The other story comes from a Mr. Ian Freke of Bristol, who wrote both to me and to his local paper. His letter is in the public domain. He had been unemployed for more than a year. For the first nine months, he had not claimed JSA, but lived off his savings. He had not wanted to claim, but started to do so on 6 December 2006. He was absolutely thrilled to have been offered a job on 28 March this year. He had to start at 7 o’clock in the morning. He did not have a car, so he looked at the bus timetables. The earliest bus would not have got him to work until 7.35 am. It would have taken him an hour and 10 minutes to cycle, which the Minister would probably think unreasonable—the Minister is not responding, but I hope that he would think so. What Mr. Freke wanted was to get the job and get off JSA, so he wanted a scooter, which—on the road, taxed and ready to go—would have cost about £500. He was being paid £228 in JSA every month, so within two and a half months, the Department would have got its money back. Sadly, the job has gone. He was not able to get from the Department the means to get the work. This afternoon, I spoke to Mr. Freke, who is still out of work and claiming JSA. It will not be long before the Department will have paid out more in JSA than it would have cost to give Mr. Freke the means to get to work.

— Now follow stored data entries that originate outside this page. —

DFT results

tetragonal Ti4MnInGa2(100) surface (space group P4/mmm, no. 123)
functional: r²SCAN
work function Φ: 4.37 eV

Calculated properties

Calculations on Mg₃Pd₂In [P4/mmm] with LDA (remark: doubtful: it includes the strain energy of another functional's geometry) yield a formation energy of -0.55 eV per atom.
compound & method & remark & ΔEr (each adsorbed species calculated separately) [eV] \\
\hline
BH2N(C(CH3)(NCH3))(CH3)* → BHN(C(CH3)(NCH3))(CH3)* + H* on the Ru(0001) surface & rev-vdW-DF2 & not checked against measurements & -0.13 \\
surface reaction CH3CCCCH2_ads → CH3CCCCH_ads + H_ads on single-crystal Mo(110) & r²SCAN+rVV10//rev-vdW-DF2 & not checked against measurements & -0.86 \\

We have to give personal advisers responsibility and discretion. If they get it wrong very occasionally, so be it. There are excellent people among them, and they will get it right more often than they get it wrong. They will get it right in eight or nine cases out of 10. Of course there must be overall responsibility, limits and accountability to managers, but please, New Zealand can do it! What is the point of a Select Committee that travels the world and finds out best practice from other countries if we do not learn from it? The travel budgets that the House pays will not be worth while if Ministers of any Government do not listen to those who can tell them about best practice and what works in other parts of the world. Please, can we give the personal advisers more discretion on how they spend their budgets, which have been reduced? I hope that my two examples will give the Minister pause for thought.

5.7 pm

The Minister for Employment and Welfare Reform (Mr. Jim Murphy): Mrs. Anderson, I thank you for chairing this debate, which has been well informed. That reflects the dedication that the members of the Work and Pensions Committee, on both sides of the political divide, show to the responsibility that they have.